● **REQUIREMENT**:
According to the text about local SEO and an agency, how long did the agency say it was normal to wait for results?

● **EXCERPT PROVIDED**:
So I hired an agency.

They sounded confident.

They spoke the language.

They talked about authority, content, technical fixes, long term strategy.

They warned me not to expect quick results.

Three to six months was normal, they said.

Sometimes longer.

I didn’t argue.

I didn’t know enough to argue.

They were the experts.

So I paid them every month and waited.

The reports came in.

Lots of charts.

Lots of arrows pointing upwards.

Everything was always moving in the right direction, apparently.

Trust the process.

But the phone didn’t ring any more than it had before.

That was the first crack.

After a while, I started asking questions.

Simple ones.

What exactly are you building for me?

Where do these links live?

What do I still have if I stop paying?

That’s when it became uncomfortable?

Nothing was really mine.

The links were rented.

The content lived on sites I didn’t control.

If I cancelled, it all disappeared.

I wasn’t paying to build anything.

I was paying to borrow momentum.

That didn’t sit right.

So I stopped the agency and decided to look at the problem properly.

Not from an SEO point of view, but from a common sense one.

What does Google actually want to see when it ranks local businesses.

Not what agencies say it wants.

What it clearly rewards.

So I did the most basic thing possible.

I searched.

I typed services and locations into Google and looked at who actually showed up.

Not theory.

Not best practice.

Reality.

And a pattern started to emerge.

The businesses ranking well locally weren’t always the biggest or the flashiest.

Some of their websites were fairly average.

But they all had one thing in common.

They were clearly relevant.

They were clearly local.

And there were signals around them that reinforced that fact.

This is the part most people miss.

Google doesn’t just rank websites.

It ranks entities.

Real businesses, tied to real locations, providing real services.

By 2026, that’s more true than ever.

Google wants to see that a business exists, operates locally, is talked about locally, and is connected to its area in a way that makes sense.

It wants consistency, clarity, and relevance far more than clever tricks.

And one of the strongest ways it understands that is through locally relevant backlinks.

Not random links from generic blogs.

Not high authority sites that have nothing to do with your area.

Links from websites that clearly relate to the same location and service.

That’s when things clicked.

I realised that most SEO was slow because it wasn’t speaking Google’s language clearly enough.

It was hoping that lots of weak signals would eventually add up.

I decided to test something different.

I bought a domain and built a simple one page website.

It was properly optimised for a local search term.

Clear content.

Clear location.

Clear service.

Nothing spammy.

Nothing clever.

I waited for Google to index it.

That usually took a few days.

Once it was indexed, I placed a branded link from that site to a main website.

Not a keyword stuffed anchor.

Just the business name.

The kind of link that makes sense in the real world.

Then I did nothing else.

I expected to wait months.

That’s what I’d been trained to expect.

I didn’t.

Rankings moved far quicker than they were supposed to.

That was when I stopped believing the idea that SEO had to be slow.

What Google responded to wasn’t volume. It was relevance.

From there, everything changed.

I stopped thinking about SEO as something you rent and started thinking about it as something you build.

Websites.

Domains.

● **DATA BLOCK**:
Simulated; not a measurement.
{"formula": "Sc2RhIrIn4", "space_group": "Amm2", "property": "electric field gradients and quadrupole couplings", "method": {"name": "r²SCAN", "program": "our DFT code", "known_error": "In our tests on 74 crystals, 83 quadrupole couplings of various elements lay typically 10% from the measured ones, and within 25% four times in five, though small ones can be far off."}, "notes": ["The gradients are for atoms at rest. Vzz is the tensor's principal value of largest size. A coupling is the size of eQVzz/h, for the isotope's tabulated quadrupole moment Q (Stone, IAEA, INDC(NDS)-0833, 2021). A site's number counts its element's sites in the structure's order. The gradients are calculated with harder PAW data than usual, which can change the gradients at elements other than Ir by about a tenth.", "Spin–orbit coupling is left out, which can move the gradients at and beside Ir and In. In our tests it moved some heavy elements' by next to nothing, and Bi's in Bi₂Se₃ by over half.", "The gradient at Ir is less sure than the known error says. In our repeats of gradients over 0.3 × 10²¹ V/m² that passed our other checks, our DFT code's and VASP's sizes differed by over a quarter at 17 of 48 sites of Ni and 12 of 44 of Ir, against 4% of all others."], "caution": "Some of these results are doubtful; see the notes after them.", "structure": {"cell": {"a": 8.626, "b": 3.778, "c": 9.983}, "sites": [["Sc", "2a", 0, 0, 0], ["Sc", "2b", 0.5, 0, 0.1436], ["Rh", "2a", 0, 0, 0.307], ["Ir", "2b", 0.5, 0, 0.8348], ["In", "4c", 0.2029, 0, 0.7109], ["In", "4c", 0.2949, 0, 0.4316]], "relaxed_in": "r²SCAN", "starting_structure": "a calculated one from the Open Quantum Materials Database"}, "values": {"sites": {"Sc1": {"Vzz_1e21_V_per_m2": 4.77, "asymmetry": 0.55, "isotope": "45Sc", "quadrupole_coupling_size_MHz": 25.4, "highest_NQR_line_MHz": 5.26}, "Sc2": {"Vzz_1e21_V_per_m2": 5.75, "asymmetry": 0.57, "isotope": "45Sc", "quadrupole_coupling_size_MHz": 30.6, "highest_NQR_line_MHz": 6.33}, "Rh": {"Vzz_1e21_V_per_m2": -6.36, "asymmetry": 0.58}, "In1": {"Vzz_1e21_V_per_m2": -10.4, "asymmetry": 0.1, "isotope": "115In", "quadrupole_coupling_size_MHz": 194, "highest_NQR_line_MHz": 32.3}, "In2": {"Vzz_1e21_V_per_m2": -11.7, "asymmetry": 0.08, "isotope": "115In", "quadrupole_coupling_size_MHz": 219, "highest_NQR_line_MHz": 36.5}}}, "ground_state": {"method": "r²SCAN", "program": "our DFT code", "energy_above_hull_meV_per_atom": 57, "magnetic_order": "none"}, "notes_on_the_results": {"notes": ["By Löwdin's projections, Ir's d orbitals hold 8.22 electrons, and dxy + dx²−y² − (dxz + dyz)/2 − dz² is +0.08, with z along the axis of Vzz. These counts move charge from anions to cations, so they compare only between sites with like neighbours, and to about 0.03 electron. A positive imbalance makes Vzz more positive, but uneven p orbitals, which aren't counted, often outweigh it.", "At Sc1, Sc2, Rh, In1 and In2, a coarser mesh of k-points may change the gradient by up to a quarter, or by 0.04 × 10²¹ V/m² where it is small.", "Where the asymmetry is near 1, Vzz's sign and axis say little.", "The remaining notes are on the crystal's structure and ground state.", "The crystal's relaxation moved far from the starting structure."]}, "run_times": {"this_property": ["Our DFT code, r²SCAN single point with electric field gradients, 2 runs (8 atoms, 800 eV cutoff): 96 s (2,520 k-points) and 1.7 min (1,176 k-points) on 16 vCPUs.", "Our DFT code, r²SCAN single point (8 atoms, 600 k-points): 61 s on 4 vCPUs (Intel Xeon).", "Together these used 57 vCPU-minutes."]}}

● **FINISHED EXERCISE**:
Three to six months, sometimes longer.